The groups filed the lawsuit in federal court in Saipan.

The lawsuit says the National Environmental Policy Act requires the military to consider all of the training’s potential effects on the islands and surrounding communities.

Calls seeking comment from the Navy and Department of Defense were not immediately returned.

The Navy did not take into consideration the people involved or the wide-ranging environmental effects, according to the groups. They also allege the Navy failed to consider more suitable locations for the war games.

“The Navy’s decision would have devastating consequences for the people of Tinian and Pagan,” Earthjustice attorney David Henkin said.

Tinian is a small island in the Northern Marianas with about 3,000 residents, mostly low-income indigenous Chamorro people. The military already uses a small plot on the island for sniper training, according to the lawsuit.
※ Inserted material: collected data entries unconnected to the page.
Al 5.615 9.104 16.198
Al 9.719 2.699 16.29
Al 1.291 5.162 16.397
Al 8.494 8.641 16.714
O 5.665 0.233 17.037
O 7.994 2.422 16.974
O 0.167 1.427 17.147
O 10.412 4.205 17.184
Al 2.423 8.355 17.186
O 7.006 5.316 17.295
O 1.425 6.841 17.271
O 4.044 9.104 17.311
O 2.616 4.194 17.394
O 6.791 8.206 17.408
O 8.67 10.36 17.355
O 1.117 9.561 17.467
O 2.655 1.105 17.555
O 5.097 3.625 17.633
O 9.271 7.258 17.709
Al 4.145 0.214 17.932
Al 6.975 3.47 18.066
Al 1.138 0.51 18.329
Al 8.177 6.004 18.398
Al 3.784 4.157 18.705
Al 0.316 7.426 18.701
Al 7.757 0.568 18.945
Al 10.18 4.133 18.938
O 8.423 4.313 19
O 6.62 1.97 19.126
Al 6.597 8.31 19.187
O 2.144 7.954 19.469
O 4.151 5.597 19.648
O 10.69 5.775 19.551
O 4.397 0.48 19.679
O 4.906 8.373 19.747
O 0.457 2.9 19.847
O 7.45 6.835 19.751
O 7.532 9.655 19.782
O 9.141 0.722 19.943
O 10.313 8.614 19.91
O 1.178 0.21 19.984
O 3.477 2.966 19.973
Al 3.599 7.207 20.134
Al 5.216 2.114 20.287
Al 1.936 3.093 20.82
Al 4.415 9.757 20.819
Al 10.529 1.303 20.945
Al 1.226 9.146 20.862
Al 9.067 9.614 20.922
O 5.81 3.748 20.96
Al 5.011 5.315 21.346
Al 0.317 5.833 21.314
Al 7.973 6.502 21.429
O 1.657 4.678 21.668
O 9.237 5.246 21.833
O 4.069 6.871 21.807
O 2.907 9.422 21.754
O 8.659 8.036 21.936
O 10.609 10.243 21.936
O 5.419 1.496 21.969
O 1.569 1.849 21.958
O 0.934 7.351 21.957
O 6.388 6.253 22.088
O 5.536 9.34 22.104
O 9.5 2.222 22.255
O 8.15 10.558 22.339
Al 6.164 0.087 22.765
Al 5.61 3.152 22.775
O 4.277 4.407 22.757
Al 5.474 7.658 22.844
Al 8.894 3.746 22.916
Al 9.257 0.663 23.249
Al 2.64 4.761 23.18
O 7.195 3.717 23.496
Al 3.105 9.417 23.562
Al 1.736 1.727 23.687
Al 0.989 7.384 23.71
Al 8.627 8.296 23.694
O 6.917 7.97 23.996
O 3.06 0.539 24.09
O 2.054 3.412 24.158
O 2.191 6.145 24.203
O 9.88 7.044 24.22
O 4.263 8.164 24.191
O 1.525 8.961 24.251
O 0.238 1.03 24.366
O 5.276 2.425 24.41
O 9.762 4.161 24.412
O 9.415 9.73 24.414
O 6.203 10.506 24.514
O 8.261 1.673 24.68
Al 4.49 0.979 25.146
Al 6.825 2.889 25.155
Al 9.594 5.671 25.295

A reaction's end (Al48Ga60H2O161, charge +2), relaxed in r2SCAN:
271
Lattice="10.5862 0 0 0.3246 10.5813 0 0 0 25.3893" pbc="T T T"
Al 0.46 9.931 0.028
Ga 5.971 8.678 0.129
Ga 3.682 6.654 0.213
Ga 7.828 0.139 0.421
Ga 9.883 2.249 0.35
Ga 1.692 4.232 0.437
O 3.379 4.854 0.822
O 5.449 6.939 0.79
O 7.602 9.074 1.047
O 0.989 2.67 1.089
O 0.4 5.512 1.074
O 4.765 9.947 1.105
O 9.591 0.465 1.183
O 3.885 1.908 1.236
O 6.21 4.012 1.155
O 8.392 6.132 1.161
O 6.653 1.426 1.266
O 2.614 7.683 1.286
O 10.489 8.485 1.31
O 1.851 10.424 1.313
O 8.823 3.377 1.415
Ga 6.463 5.876 2.011
Ga 4.344 3.755 2.078
Ga 2.083 1.594 2.225
Ga 1.042 7.175 2.234
Ga 8.695 8.015 2.181
Ga 3.217 9.269 2.156
Ga 5.077 0.783 2.408
Ga 7.277 2.888 2.471
Ga 9.392 4.935 2.467
Ga 10.847 10.103 2.626
O 4.948 5.297 3.131
O 2.774 3.198 3.17
O 7.129 7.346 3.163
O 3.324 0.376 3.295
O 5.513 2.516 3.332
O 9.901 6.703 3.258
O 7.674 4.627 3.353
O 2.07 6.027 3.438
O 4.285 8.187 3.427
O 1.495 8.821 3.405
O 0.639 1.063 3.494
O 9.268 9.433 3.464
O 6.454 10.254 3.524
O 8.326 1.765 3.614
O 10.52 3.925 3.586
Ga 3.788 6.487 3.936
Ga 5.992 8.527 3.998
Ga 7.802 0.092 4.144
Ga 10.018 2.252 4.142
Ga 1.664 4.346 4.058
Ga 3.203 0.508 5.141
Ga 9.764 6.869 5.118
Ga 5.391 2.634 5.179
Ga 7.574 4.753 5.19
Ga 1.392 8.942 5.235
O 4.894 0.957 5.738
O 7.076 3.079 5.775
O 9.267 5.204 5.75
O 0.849 7.277 5.762
O 3.068 9.43 5.771
O 4.235 3.82 5.947
O 1.498 4.473 5.937
O 3.673 6.594 5.864
O 5.871 8.699 5.898
O 7.7 0.25 5.997
O 2.075 1.695 5.972
O 9.889 2.368 6.004
O 6.429 5.939 5.961
O 8.626 8.043 5.954
O 10.81 10.15 5.992
Ga 4.856 5.369 6.916
Ga 1.91 6.221 6.938
Ga 7.065 7.484 6.933
Ga 4.109 8.338 6.924
Ga 0.521 1.113 6.977
Ga 8.124 2 6.998
Ga 2.689 3.231 6.955
Ga 10.313 4.124 6.97
Ga 9.25 9.576 6.969
Ga 6.263 10.469 6.956
O 9.328 0.749 8.021
O 6.564 1.422 8.02
O 0.942 2.884 8.007
O 8.76 3.54 8.01
O 3.108 5.005 7.978
O 0.368 5.64 8.022
O 5.288 7.112 7.972
O 2.549 7.754 7.978
O 7.473 9.223 7.985
O 4.737 9.865 8
O 1.543 0.061 8.248
O 3.707 2.184 8.236
O 5.873 4.32 8.228
O 8.087 6.441 8.228
O 10.273 8.536 8.249
Ga 5.403 2.624 8.75
Ga 7.59 4.748 8.693
Ga 3.252 0.482 8.754
Ga 9.796 6.847 8.761
Ga 1.401 8.945 8.765
Ga 0.831 3.009 9.85
Ga 2.954 5.155 9.814
Ga 5.153 7.271 9.81
Ga 7.345 9.375 9.82
Ga 9.223 0.856 9.864
O 4.631 5.606 10.439
O 6.847 7.706 10.431
O 0.307 1.353 10.458
O 2.516 3.489 10.48
O 9.014 9.772 10.499
O 3.124 0.625 10.635
O 8.068 2.065 10.648
O 5.274 2.769 10.641
O 10.245 4.201 10.63
O 7.492 4.87 10.58
O 4.008 8.434 10.637
O 1.263 9.085 10.642
O 6.18 10.57 10.601
O 1.821 6.344 10.653
O 9.668 7 10.66
Ga 5.754 4.533 11.497
Ga 1.36 0.266 11.643
Ga 6.506 1.483 11.62
Ga 3.543 2.343 11.645
Ga 8.686 3.625 11.613
Ga 0.292 5.72 11.636
Ga 7.883 6.586 11.554
Ga 4.654 9.964 11.634
Ga 2.464 7.861 11.671
Ga 10.139 8.716 11.669
O 6.913 3.307 12.627
O 4.713 1.15 12.725
O 1.987 1.816 12.667
O 9.098 5.405 12.669
O 6.341 6.024 12.658
O 2.875 9.595 12.681
O 10.694 10.291 12.651
O 7.525 0.396 12.847
O 1.349 4.667 12.836
O 0.714 7.573 12.813
O 5.737 8.886 12.813
O 9.656 2.649 12.936
O 4.343 3.874 12.903
O 3.486 6.8 12.936
O 8.6 7.952 12.908
Ga 9.206 0.92 13.364
Ga 0.811 3.016 13.412
Ga 5.185 7.253 13.443
Ga 2.997 5.13 13.496
Ga 7.403 9.302 13.459
Al 5.883 3.471 14.037
Al 9.069 6.388 14.144
Al 2.766 9.731 14.448
Al 4.583 1.152 14.556
H 8.692 3.953 14.576
Al 0.647 7.738 14.659
O 6.138 1.911 14.894
O 4.411 10.113 14.926
O 10.615 6.131 15.009
O 1.27 0.253 15.152
O 9.087 1.031 15.202
O 0.693 2.903 15.248
H 8.427 4.198 15.24
O 5.45 4.676 15.233
O 2.219 8.254 15.228
O 2.734 5.037 15.283
O 7.874 6.821 15.312
O 5.273 7.436 15.298
O 7.24 9.574 15.269
O 3.475 2.334 15.363
O 9.959 8.805 15.4
Al 6.346 6.143 15.938
Al 1.848 1.709 16.018
Al 7.248 0.841 16.068
Al 3.93 3.941 16.194
Al 5.52 9.105 16.167
Al 10.484 10.373 16.189
Al 9.739 2.642 16.345
Al 1.263 5.193 16.454
Al 8.389 8.415 16.493
O 7.966 2.476 16.864
O 5.573 0.255 16.959
Al 2.345 8.325 17.066
O 0.095 1.357 17.18
O 10.421 4.187 17.179
O 8.651 10.313 17.241
O 6.936 5.281 17.335
O 1.415 6.809 17.306
O 3.947 9.101 17.292
O 6.688 8.16 17.36
O 2.586 4.221 17.484
O 1.013 9.476 17.462
O 2.581 1.062 17.558
O 5.047 3.571 17.673
O 9.252 7.261 17.701
Al 4.087 0.196 17.925
Al 6.954 3.461 18.031
Al 1.08 0.419 18.329
Al 8.19 5.972 18.352
Al 0.279 7.447 18.691
Al 3.776 4.145 18.772
Al 7.772 0.5 18.877
Al 10.182 4.126 18.945
O 8.43 4.278 18.962
O 6.643 1.925 19.07
Al 6.581 8.27 19.151
O 10.666 5.771 19.546
O 2.096 7.923 19.554
O 4.395 0.461 19.66
O 4.156 5.593 19.672
O 7.447 6.802 19.717
O 4.89 8.355 19.735
O 7.522 9.619 19.737
O 0.447 2.882 19.849
O 9.141 0.685 19.9
O 10.286 8.599 19.929
O 1.172 0.171 19.987
O 3.472 2.936 20.009
Al 3.578 7.198 20.152
Al 5.242 2.084 20.257
Al 1.921 3.07 20.827
Al 4.408 9.741 20.81
Al 10.517 1.274 20.931
O 5.817 3.728 20.934
Al 1.217 9.101 20.872
Al 9.05 9.593 20.908
Al 5.022 5.303 21.341
Al 0.312 5.829 21.305
Al 7.972 6.487 21.397
O 1.652 4.668 21.661
O 9.233 5.232 21.824
O 4.069 6.858 21.824
O 2.908 9.413 21.764
O 5.426 1.476 21.948
O 8.641 8.019 21.929
O 10.593 10.232 21.934
O 1.55 1.826 21.959
O 0.915 7.338 21.98
O 6.394 6.242 22.076
O 5.534 9.323 22.095
O 9.484 2.204 22.239
O 8.142 10.542 22.325
O 4.282 4.389 22.743
Al 6.159 0.07 22.757
Al 5.608 3.13 22.753
Al 5.475 7.644 22.84
Al 8.888 3.733 22.9
Al 9.251 0.647 23.235
Al 2.646 4.757 23.165
O 7.188 3.701 23.48
Al 3.102 9.405 23.564
Al 1.733 1.716 23.684
Al 0.983 7.369 23.726
Al 8.622 8.28 23.685
O 6.914 7.957 23.997
O 3.055 0.528 24.094
O 2.058 3.405 24.147
O 2.191 6.129 24.208
O 9.871 7.032 24.229
O 4.264 8.155 24.199
O 1.523 8.949 24.259
O 0.233 1.023 24.364
O 5.271 2.409 24.396
O 9.752 4.142 24.408
O 9.406 9.72 24.411
O 6.2 10.495 24.509
O 8.257 1.667 24.679
Al 4.487 0.969 25.142
Al 6.817 2.877 25.137
Al 9.586 5.654 25.294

Expanding training would expose residents to “high-decibel training noise, permanent loss of 15 percent of the island’s prime farmland soils, destruction of cultural and historic sites, and severe restrictions on access to traditional fishing grounds, cultural sites and recreational beaches,” the lawsuit says.

“When the Northern Marianas agreed to remain part of the United States, destroying the northern two-thirds of our island with live-fire training and bombing was never part of the deal,” Florine Hofschneider of the Tinian Women’s Association said in a statement. “We refuse to accept the Navy’s plans to subject our children to nearly constant bombardment.”

Pagan, meanwhile, would become a “militarized wasteland,” attorneys said.

The training would destroy native forests, coral reefs and wildlife on the remote volcanic island. And the indigenous Chamorro and Refaluwasch families who once called Pagan home would be prevented from returning, attorneys said.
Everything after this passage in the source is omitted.